Teddy’s Bigger Burgers in the Lahaina Gateway mall is one of those anomalies that has steadfastly remained open for takeout and is doing well with sit-down, too.
“We never closed, which I think kind of helps, because we don’t have to build that momentum up,” said owner Henry Telles. “It hasn’t been easy, that’s for sure. Figure it’s a better option than to cut everyone loose and then try and get them back. We’ve been trying to keep cash flow going even though we’re taking it on our chin. We were down to 25% of sales, and it was getting pretty dark and then we saw the light again.”
Now Teddy’s is holding the price of $1 for small fries until June 30. You can also order curbside pickup from the new app. The most popular burgers are the Bacon Me Crazy with double bacon, double cheese and grilled onions, and the Lahaina Style with pineapple, jalapenos, Swiss cheese and bacon.
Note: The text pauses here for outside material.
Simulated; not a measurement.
{"formula": "KO2", "space_group": "I4/mmm", "property": "relaxed structure and ground state", "method": {"name": "r²SCAN", "program": "ABINIT 10.8.3", "in_general": "The crystal is relaxed with density functional theory in ABINIT, a plane-wave PAW code, using r²SCAN, a meta-GGA functional, with spin. DFT starts from a learned potential's guess (PET-MAD or PET-OMat) where that lies near the starting structure, and from the starting structure too where the guess goes far. A few collinear magnetic orders are tried wherever a moment survives, and the relaxation keeps the starting symmetry unless such an order lowers it. All this is at 0 K, for perfectly ordered crystals, without zero-point energy, spin–orbit coupling, a Hubbard U or long-range dispersion forces. ABINIT's PAW files are the JTH set, which was made with PBE.", "caveats": ["The ground state's runs didn't search the filling of the open d or f shell, so a state of lower energy, perhaps with a gap, may have been missed.", "With this program's PAW files, the formation energies of some oxides, nitrides and fluorides lay 0.04 to 0.07 eV per atom from another program's in tests."]}, "values": {"volume_Å3_per_atom": 17.01, "density_g_per_cm3": 2.31, "formation_energy_eV_per_atom": -0.934, "band_gap_eV": 0.0, "magnetic_order": "ferrimagnetic", "net_spin_moment_μB_per_formula_unit": 0.09, "largest_atomic_spin_moment_μB": 0.33}, "structure": {"cell": {"a": 3.896, "c": 6.724}, "sites": [["K", "2a", 0, 0, 0], ["O", "4e", 0, 0, 0.4008]], "relaxed_in": "r²SCAN", "starting_structure": "a measured one from the Crystallography Open Database", "before_relaxation": {"space_group": "I4/mmm", "cell": {"a": 4.033, "c": 6.699}, "sites": [["K", "2a", 0, 0, 0], ["O", "4e", 0, 0, 0.4045]]}}, "measured": ["Measured at an unlisted temperature: a = 4.033 Å and c = 6.699 Å (Abrahams and Kalnajs, Acta Crystallographica 8, 503, 1955; COD 2310803). The relaxed volume is 6.3% smaller. In the measured cell, the relaxed fractional coordinates put every atom within 0.03 Å of its measured place."], "notes_on_the_results": {"notes": ["Relaxed KO₂: space group I4/mmm, 3 atoms in the primitive cell, 17.01 Å³ per atom, 2.31 g/cm³", "Neighbours: K has 10 O (2 at 2.70 and 8 at 2.83 Å). O has 1 O at 1.33 Å and 5 K (1 at 2.70 and 4 at 2.83 Å). The shortest K–K distance is 3.90 Å.", "Formation energy: −0.934 eV per atom, from bcc K (space group Im-3m) and O₂ molecules.", "Magnetism: undecided, since the lowest states are too close to rank with confidence. One has a net moment of 1.0 μB per formula unit, and the results here are for another, which is ferrimagnetic, with a net moment of 0.09 μB per formula unit (μ₀M = 0.020 T). Spins are parallel out to 1.33 Å, and opposed in half of the O–O pairs at 3.42 Å and in all at 3.90 Å. The moments within atomic spheres, whose radii are about 0.4 of each atom's shortest bond and so grow with it, are O 0.33 and −0.28 μB.", "This is the lowest state found from five collinear starts (one more did not converge). On the structure relaxed from parallel spins, rougher runs with fewer k-points give the states these energies in meV per O, by the share of O–O pairs that are opposed: parallel, 0; this order (half at 3.38 Å and all at 3.87 Å), +14.2; half at 3.38 Å and half at 3.87 Å, +25; all at 3.38 Å and none at 3.87 Å, +57. With each relaxed and with the full k-points, this state lies 3.2 meV per O below parallel spins. The list leaves out the state without moments, which lies at +150.", "This order ends lower than in the list, after a relaxation that strains the crystal by up to 1.6%.", "Band gap (r²SCAN): none, as the valence and conduction bands overlap, by at least 0.30 eV. The density of states at the Fermi level, averaged over about 0.1 eV, is 0.25 per eV per atom. Its spin polarisation is 24%, in favour of the minority spin. It isn't a half-metal: the minority spin has a gap of 0.24 eV, but the Fermi level lies 0.09 eV below it. But its O₂ or O₃ groups have unpaired electrons, which r²SCAN spreads into a band. The superoxides of K, Rb and Cs are really insulators (Kováčik et al., 2012, arXiv:1206.1423), and this crystal may well be one too."]}, "run_times": {"this_calculation": ["ABINIT, r²SCAN single point, 9 runs: from 22 s (3 atoms, 245 k-points, light settings) to 27 min (6 atoms, 128 k-points, spin-polarised, light settings) on 16 vCPUs, summing to 57 min.", "The learned potential PET-OMat, finite-difference Hessian to precondition DFT's relaxation, 4 runs: from 7 s to 13 s (both of those: 3 atoms) on 4 vCPUs, summing to 42 s.", "ABINIT, r²SCAN relaxation, 4 runs (spin-polarised, 3 steps): from 3.2 min (3 atoms, 432 k-points) to 1.7 h (6 atoms, 1,152 k-points) on 16 vCPUs, summing to 2.1 h.", "ABINIT, r²SCAN single point, with its SCF unconverged, 2 runs (12 atoms, 64 k-points, spin-polarised, light settings): 67 to 68 min each on 16 vCPUs (AMD EPYC).", "ABINIT, check of an input that wasn't run, unfinished: 1 s on 16 vCPUs (AMD EPYC).", "ABINIT, r²SCAN single point with band energies (6 atoms, 1,152 k-points, bands at 885 k-points, spin-polarised): 27 min on 16 vCPUs (AMD EPYC).", "Together these used 92 vCPU-hours."]}}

“It’s sweet and spicy, just like our crew,” said Telles. “We went away from straw dispensers and takeout ketchups and stuff like that and instead hand you utensils in lieu of self-serve. If you gotta sink or swim, I want to swim.”
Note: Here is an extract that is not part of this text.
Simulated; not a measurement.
{"formula": "Ag3AlF6", "space_group": "P2_1/c", "property": "relaxed structure and formation energy", "method": {"name": "r²SCAN", "program": "dft", "known_error": "On oxides and halides in our tests, it missed measured formation enthalpies by 0.07 eV per atom and volumes by 1% on average. Its competing phases and elements may have used one too. Put on one zero, their energies agreed within 0.13 meV per atom in nine of ten, but about one magnetic run in fifty ended in another state."}, "notes": ["The hull is built from a list of measured and predicted phases of these elements, in the same method. Most of those were relaxed by a learned potential and then loosely by DFT, which in a few left the potential's cell as it was.", "In our tests the cohesive energies of 22 transition metals missed by 0.4 eV per atom on average, and a compound carries its elements' errors in proportion.", "A label such as Ag1 counts that element's sites, in the structure's order.", "The formation energy is relative to fcc Ag, fcc Al and F₂ molecules.", "r²SCAN puts Cu's and Ag's filled d levels too high, so such a compound's gap is typically 1 to 2 eV too narrow, and can close."], "values": {"formation_energy_eV_per_atom": -2.264, "energy_above_hull_meV_per_atom": 3, "cohesive_energy_eV_per_atom": 4.01, "band_gap_eV": 1.9, "gap_is_direct": false, "least_direct_gap_eV": 1.96, "density_g_per_cm3": 5.83, "volume_Å3_per_atom": 13.23, "magnetic_order": "none", "dimensions_of_bonding": 3, "is_polar": false, "nearest_neighbours_Å": {"Al–F": 1.81, "Ag–F": 2.4}, "neighbours": {"Ag1": "6 F (2 at 2.40, 2 at 2.46 and 2 at 2.52 Å) and 2 Ag at 3.13 Å [AgF₆ octahedron, angles 80 to 100°]", "Ag2": "8 F at 2.42 to 2.98 Å and 1 Ag at 3.13 Å [1 more F at 3.36 Å]", "Al": "6 F (4 at 1.81 and 2 at 1.82 Å) [AlF₆ octahedron]", "F1": "1 Al at 1.82 Å and 4 Ag at 2.45 to 2.70 Å", "F2": "1 Al at 1.81 Å and 3 Ag (1 at 2.42, 1 at 2.52 and 1 at 2.62 Å)", "F3": "1 Al at 1.81 Å and 3 Ag (1 at 2.40, 1 at 2.44 and 1 at 2.49 Å)"}, "shortest_distances_of_other_pairs_Å": {"Ag–Al": 3.29}, "lowest_mixture_of_other_formulas": [{"formula": "Ag2AlF5", "space_group": "Immm", "share_of_atoms": 0.8, "formation_energy_eV_per_atom": -2.545, "structure_is_from": "Alexandria"}, {"formula": "AgF", "space_group": "P6_3/mmc", "share_of_atoms": 0.2, "formation_energy_eV_per_atom": -1.159, "structure_is_from": "our own calculations"}], "energy_above_that_mixture_meV_per_atom": 3}, "structure": {"cell": {"a": 5.581, "b": 6.052, "c": 9.267, "beta": 122.29}, "sites": [["Ag", "2a", 0, 0, 0], ["Ag", "4e", 0.213, 0.0652, 0.7515], ["Al", "2d", 0.5, 0, 0.5], ["F", "4e", 0.1922, 0.1559, 0.4597], ["F", "4e", 0.2877, 0.7504, 0.4318], ["F", "4e", 0.4037, 0.0539, 0.2831]], "relaxed_in": "r²SCAN", "before_relaxation": {"source": "a calculated one from the Alexandria database", "space_group": "P2_1/c", "cell": {"a": 5.854, "b": 5.979, "c": 9.802, "beta": 124.58}, "sites": [["Ag", "2a", 0, 0, 0], ["Ag", "4e", 0.2228, 0.0616, 0.7455], ["Al", "2d", 0.5, 0, 0.5], ["F", "4e", 0.1928, 0.1631, 0.4462], ["F", "4e", 0.2933, 0.7432, 0.439], ["F", "4e", 0.4043, 0.037, 0.2866]]}}, "notes_on_the_results": {"notes": ["DFT reaches this structure both by itself and after a learned potential has taken the relaxation's first steps. No distortion of lower symmetry was looked for, except any that an order of spins or orbitals brings, so the crystal may be unstable against one.", "Through its 6 F, Ag1 shares faces with 2 Ag, edges with 4 Ag, and corners with 2 Ag (Ag–F–Ag 107°) and 6 Al. Through its 8 F, Ag2 shares faces with 1 Ag and 1 Al, edges with 6 Ag and 2 Al, and corners with 7 Ag and 1 Al. Through its 6 F, Al shares faces with 2 Ag, edges with 4 Ag, and corners with 8 Ag.", "The AgF in the mixture lies 20 meV per atom below a measured form, which is in space group Fm-3m (COD 9008598).", "Another structure of this formula, one from OQMD in space group C2/m, lies 3 meV per atom below the crystal, which counts as a tie, and its volume is about 3% smaller.", "No moments survive from a start with parallel spins.", "The band gap is indirect, from the zone-boundary point k = (0.5, 0, 0) to Γ. The least direct gap lies at Γ. Here k is in the reciprocal axes of the conventional cell."]}, "run_times": {"relaxation_and_ground_state": ["The learned potential PET-MAD, first guess at the structure, which DFT may not use (20 atoms): 16 s on 4 vCPUs (AMD EPYC).", "r²SCAN single point, 2 runs (20 atoms, 36 k-points, spin-polarised): 18 to 21 s each on 4 vCPUs (AMD EPYC).", "r²SCAN single point (20 atoms, 144 k-points): 14 s on 16 vCPUs (AMD EPYC).", "r²SCAN relaxation, 3 runs (20 atoms): from 8 s (24 k-points, 2 steps) to 13 s (36 k-points, 7 steps) on 16 vCPUs (AMD EPYC), summing to 30 s.", "r²SCAN single point with band energies (20 atoms, 36 k-points, bands at 97 k-points): 12 s on 16 vCPUs (AMD EPYC).", "r²SCAN single point with band energies (20 atoms, 36 k-points, bands at 25 k-points): 17 s on 4 vCPUs (AMD EPYC).", "Together these used 20 vCPU-minutes."]}}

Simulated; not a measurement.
{"material": "amorphous Sb₃₄Ge₅Se₅₆S₅", "nominal_atomic_percent": {"Ge": 5.0, "S": 5.0, "Sb": 34.0, "Se": 56.0}, "how_its_cells_were_made": "A learned potential (a NEP) cooled 6 melts of about 100 atoms (starting temperature 1200 K) at 0.7 K/ps, under 0.3 GPa, and another, PET-MAD, annealed them. VASP, in r²SCAN+rVV10 without spin, then relaxed each glass's atoms and volume at 0 K. The melts were cooled under a load, which was chosen to bring six trial glasses near their measured densities. So fast a quench leaves more disorder than a real glass has, and the composition may really crystallise or unmix.", "cells": 6, "density": {"method": "The volume that VASP's r²SCAN+rVV10 gave after the learned potential's quench.", "known_error": "It was about 4% under the measured density in 32 chalcogenide glasses and films.", "g_per_cm3": 4.97}, "thermal_conductivity": {"method": "Calculated by the harmonic theory of Allen and Feldman, in r²SCAN+rVV10 without spin, by our plane-wave PAW DFT code. That relaxed each cell's atoms again at its volume, to 0.003 eV/Å, and found its force constants by perturbation theory, at 300 eV and Γ. They were interpolated to 4×4×4 wavevectors, with the long-ranged forces of the Born charges. Those forces are left out in cells 1 and 6, where the filled and empty levels at that k-point, which may be a defect's, lie within 0.5 eV, and the levels there are smeared by 0.05 eV. A mode's diffusivity sums its couplings to the others by the heat flux, and we gave that sum's delta function a Gaussian's standard deviation of 0.34 to 0.36 meV, which is four spacings of the lower half of the modes. The modes have Bose–Einstein statistics, and the structure is frozen at every temperature. Anharmonicity, the long free paths of sound waves, any electrons' heat and a film's interfaces are left out.", "known_error": "It usually reads low, and it failed its check on changes. For about 35 chalcogenide glasses and films at room temperature, it gave a median of about 0.75 of the measured value, and 0.6 to 1.15 for eight in ten. Most bulk selenides read about 0.7, as did Ge₂Sb₂Te₅, the best-measured film, while one laboratory's films and two Te-rich glasses mostly read high. It followed the changes among bulk Ge–Ga–Se glasses, but among like tellurides it did worse than assuming none. Other temperatures are unchecked, and many such glasses soften or crystallise below 600 K.", "numerical_tests": "In tests on about ten chalcogenide cells, another k-point moved the value at 300 K by up to 4%, and the recommended 500 eV by about 1% at most. Leaving out the Born charges' forces lowered it by 2 to 6%. VASP's force constants, with our own sum, gave 7% more in one cell. Twice the atoms moved GeSe₂'s by −1 ± 3%.", "cautions": ["Some of these results are doubtful; see the notes after them."], "at_300_k_w_per_m_k": 0.167, "its_standard_error_over_the_cells": 0.003, "by_cell_at_300_k_w_per_m_k": {"1": 0.158, "2": 0.165, "3": 0.168, "4": 0.172, "5": 0.158, "6": 0.179}, "thermal_diffusivity_at_300_k_mm2_per_s": 0.127, "by_temperature_w_per_m_k": {"100 K": 0.149, "150 K": 0.159, "200 K": 0.163, "250 K": 0.165, "300 K": 0.167, "400 K": 0.168, "500 K": 0.168, "600 K": 0.169}, "notes_on_the_results": {"cautions": ["In cell 4, some interpolated modes away from Γ are imaginary, and are left out."]}}, "minimum_thermal_conductivity": {"method": "Cahill and Pohl's formula, for comparison, with the speeds of sound from Voigt's averages of VASP's r²SCAN+rVV10 elastic constants. For those a learned potential proposed how the ions follow a strain.", "known_error": "It reads high. For about 35 chalcogenides, the value at 300 K was a median 1.3 times the measured one, and 1.1 to 2.1 for eight in ten. Such cells' Young's moduli average about 14% under the measured ones, so the speeds are probably a little low.", "longitudinal_and_transverse_speeds_km_per_s": [2.25, 1.18], "at_300_k_w_per_m_k": 0.26, "at_high_temperature_w_per_m_k": 0.26}, "thermodynamics": {"method": "Our harmonic sums over the same r²SCAN+rVV10 modes of our DFT code, at constant volume.", "known_error": "They weren't checked against measurements. They leave out anharmonicity, expansion, the glass transition and the configurational entropy.", "heat_capacity_j_per_g_k": {"100 K": 0.203, "150 K": 0.236, "200 K": 0.251, "250 K": 0.259, "300 K": 0.263, "400 K": 0.268, "500 K": 0.27, "600 K": 0.272}, "vibrational_entropy_at_300_k_j_per_k_and_mole_of_atoms": 43.7, "zero_point_energy_mev_per_atom": 23.7}, "vibrations": {"method": "Our sums over the same harmonic r²SCAN+rVV10 modes and Allen–Feldman diffusivities of our DFT code, with the cells pooled. A participation ratio is 1 where all atoms share a mode's energy equally.", "known_error": "They weren't checked against measurements. In four cells of various glasses, VASP's wavenumbers agreed within about 5 cm⁻¹ (root mean square). So small a cell describes the lowest band poorly, and overstates a localised mode's participation ratio.", "columns": ["per cent of the modes", "their mean diffusivity in mm²/s", "per cent of the conductivity at 300 K", "their mean participation ratio at Γ", "per cent of the infrared intensity at Γ, by the Born charges of cells 2, 3, 4 and 5"], "by_wavenumber_per_cm": {"0 to 20": [2.8, 0.471, 10.7, 0.44, 0.3], "20 to 40": [9.4, 0.303, 23.3, 0.47, 2.0], "40 to 60": [12.1, 0.209, 20.6, 0.47, 3.7], "60 to 80": [12.1, 0.152, 14.9, 0.44, 5.3], "80 to 100": [10.9, 0.113, 10.0, 0.4, 7.0], "100 to 120": [7.6, 0.068, 4.1, 0.29, 6.0], "120 to 140": [4.7, 0.047, 1.7, 0.17, 6.4], "140 to 160": [3.5, 0.04, 1.1, 0.12, 8.5], "160 to 180": [6.0, 0.063, 2.9, 0.2, 16.2], "180 to 200": [8.9, 0.073, 5.0, 0.27, 15.5], "200 to 220": [9.7, 0.056, 4.1, 0.25, 8.5], "220 to 240": [4.9, 0.028, 1.0, 0.14, 3.3], "240 to 260": [0.7, 0.006, 0.0, 0.05, 0.9], "260 to 280": [2.0, 0.013, 0.2, 0.05, 4.8], "280 to 300": [2.7, 0.013, 0.3, 0.04, 5.9], "300 to 320": [0.9, 0.01, 0.1, 0.03, 2.5], "320 to 340": [0.4, 0.004, 0.0, 0.02, 1.0], "340 to 360": [0.1, 0.0, 0.0, 0.02, 0.0], "360 to 380": [0.2, 0.003, 0.0, 0.02, 1.1], "380 to 400": [0.3, 0.003, 0.0, 0.02, 1.1]}}, "dielectric_response": {"method": "Perturbation theory in r²SCAN+rVV10 by our DFT code, on one shifted k-point, with the ions' part from the harmonic modes at Γ. One soft mode can dominate that part in a cell, so these are medians over cells 2, 3, 4 and 5.", "known_error": "These weren't checked against measurements, and defect levels in a quenched cell's gap can inflate them. In 99 chalcogenide cells the electronic constant was a median 6% above that of a method in VASP, and the static one 9%.", "electronic_dielectric_constant": 9.35, "static_dielectric_constant": 24.3, "mean_born_charges_e": {"Ge": 2.59, "S": -2.02, "Sb": 3.14, "Se": -1.95}}, "run_times": ["r²SCAN+rVV10 relaxation, perturbation theory and Allen–Feldman sums in our DFT code, 2 runs (100 atoms): 945 to 1,195 s each on 16 vCPUs (AMD EPYC).", "r²SCAN+rVV10 relaxation, perturbation theory with a field and Allen–Feldman sums in our DFT code, 4 runs (100 atoms): 1,062 to 1,102 s each on 16 vCPUs (AMD EPYC)."]}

Family packs just launched with burgers, kids entrees and fries; or with chicken tenders and fries for the whole ohana for $30. To order, call 661-9111 or visit teddysbiggerburgers.com.
TO MARKET, TO MARKET …
Maui Sunday Market reopens today from 4 to 8 p.m. at the Kahului Shopping Center. Presented by Maui Food Technology Center, admission is free, but there will be no dining tent, no live entertainment (unless there is a solo artist) and no bingo or line dancing. Still, it’s an opportunity to support local vendors and buy takeout food and arts and crafts.
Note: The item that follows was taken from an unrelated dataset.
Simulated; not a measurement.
{"formula": "TaTeO5", "space_group": "P1", "property": "orbital make-up of the electronic states", "method": {"name": "r²SCAN, with Löwdin's projections of the states", "program": "our DFT code", "known_error": "In our tests on 61 crystals, our DFT code and VASP agreed within 0.05 eV on a centre and 1 point on a share nine times in ten, but another choice of orbitals often changes a share by 10 to 60% of itself, and typically moves a centre by 0.1 eV, or by 0.3 for an early metal's d and 0.7 for a metal's p."}, "notes": ["Our DFT code projects the states on free atoms' orbitals, made orthogonal by Löwdin's method, and our own script averages over energy, so counts and shares are approximate.", "A shell's centre is the mean energy of the middle 80% of its filled states, over all its element's atoms, and its marks are the means around their 10% and 90% points. Its count includes its share of the bonds, so a formally empty shell has one too.", "What a shell has below the lowest energy that is counted, as in the 2s bands of N, O and F, is left out, so its count can be short.", "Energies are from the valence-band top, and states are counted down to −12 eV, or −17 for Te 5s. A shell may have gaps between its marks, so its centre is a mean and needn't be a level. Weight in a distant band can pull a mark far out, and the centre too.", "The shares of the highest filled and the lowest empty state are means over any states that are degenerate with them. Those within 0.3 eV can differ, since a flatter band nearby can outweigh that state.", "The rest of the states lies in shells that aren't named, such as most elements' outer s, or in no orbital, as between the atoms. Most metals' empty p shells aren't projected on, so their neighbours' counts and shares take in part of that weight.", "These states are calculated without spin–orbit coupling, which would split Ta 5d and Te 5p.", "The remaining notes are on the crystal's structure and ground state.", "The gap in r²SCAN is typically 20 to 30% too narrow, by our tests."], "values": {"filled_shells": {"Ta 5d": {"electrons_per_atom": 2.3, "centre_eV": -4.26, "lower_mark_eV": -6.8, "upper_mark_eV": -2.0}, "Te 5s": {"electrons_per_atom": 1.1, "centre_eV": -8.77, "lower_mark_eV": -11.1, "upper_mark_eV": -0.5}, "Te 5p": {"electrons_per_atom": 1.5, "centre_eV": -5.65, "lower_mark_eV": -7.2, "upper_mark_eV": -1.8}, "O 2p": {"electrons_per_atom": 4.9, "centre_eV": -3.05, "lower_mark_eV": -6.5, "upper_mark_eV": -1.0}}, "shares_within_0.3_eV_of_the_valence_band_top_percent": {"O 2p": 67, "Te 5s": 15, "Te 5p": 9, "Ta 5d": 5, "the rest": 4}, "shares_within_0.3_eV_of_the_conduction_band_bottom_percent": {"O 2p": 31, "Ta 5d": 28, "Te 5s": 24, "Te 5p": 6, "the rest": 11}, "shares_of_the_highest_filled_state_percent": {"O 2p": 67, "Te 5s": 17, "Te 5p": 8, "Ta 5d": 5, "the rest": 4}, "shares_of_the_lowest_empty_state_percent": {"Ta 5d": 29, "O 2p": 27, "Te 5s": 24, "Te 5p": 7, "the rest": 13}}, "structure": {"cell": {"a": 4.83, "b": 5.51, "c": 7.335, "alpha": 69.7, "beta": 73.77, "gamma": 76.38}, "sites": [["Ta", "1a", 0, 0, 0], ["Ta", "1a", 0.0314, 1.002, 0.5026], ["Te", "1a", 0.4866, 0.5218, 0.7205], ["Te", "1a", 0.5301, 0.506, 0.2197], ["O", "1a", 0.1669, 0.6626, 0.1496], ["O", "1a", 0.1944, 0.8272, 0.7694], ["O", "1a", 0.206, 0.2958, 0.8259], ["O", "1a", 0.3372, 0.2081, 0.3904], ["O", "1a", 0.3469, 0.6736, 0.4727], ["O", "1a", 0.6279, 0.3913, 0.9635], ["O", "1a", 0.6537, 0.8955, 0.0303], ["O", "1a", 0.7609, 0.7517, 0.6135], ["O", "1a", 0.7664, 0.2618, 0.6134], ["O", "1a", 0.9585, 0.0853, 0.2426]], "relaxed_in": "r²SCAN", "starting_structure": "a calculated one from the Alexandria database"}, "ground_state": {"method": "r²SCAN", "program": "our DFT code", "energy_above_hull_meV_per_atom": 64, "magnetic_order": "none"}, "run_times": {"this_property": ["Our DFT code, r²SCAN single point with density of states (14 atoms, 120 k-points, 1,188-point k-mesh for the density of states): 72 s on 16 vCPUs (AMD EPYC)."]}}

A new Saturday Farmers Market has debuted in Makawao at the Oskie Rice Arena on Olinda Road. Hours are noon to 4 p.m., and highlights are Stacey’s Garden hummus pestos, tapiocas and vinaigrettes along with a full selection of Pono Pies by Maui Breadfruit Co. Organized by the Wednesday Farmers Market crew in Kula, this is a no-contact enterprise with a drive-thru system. There may not be a rodeo coming this Fourth of July weekend, but the location will appeal to those who want to get out into the country.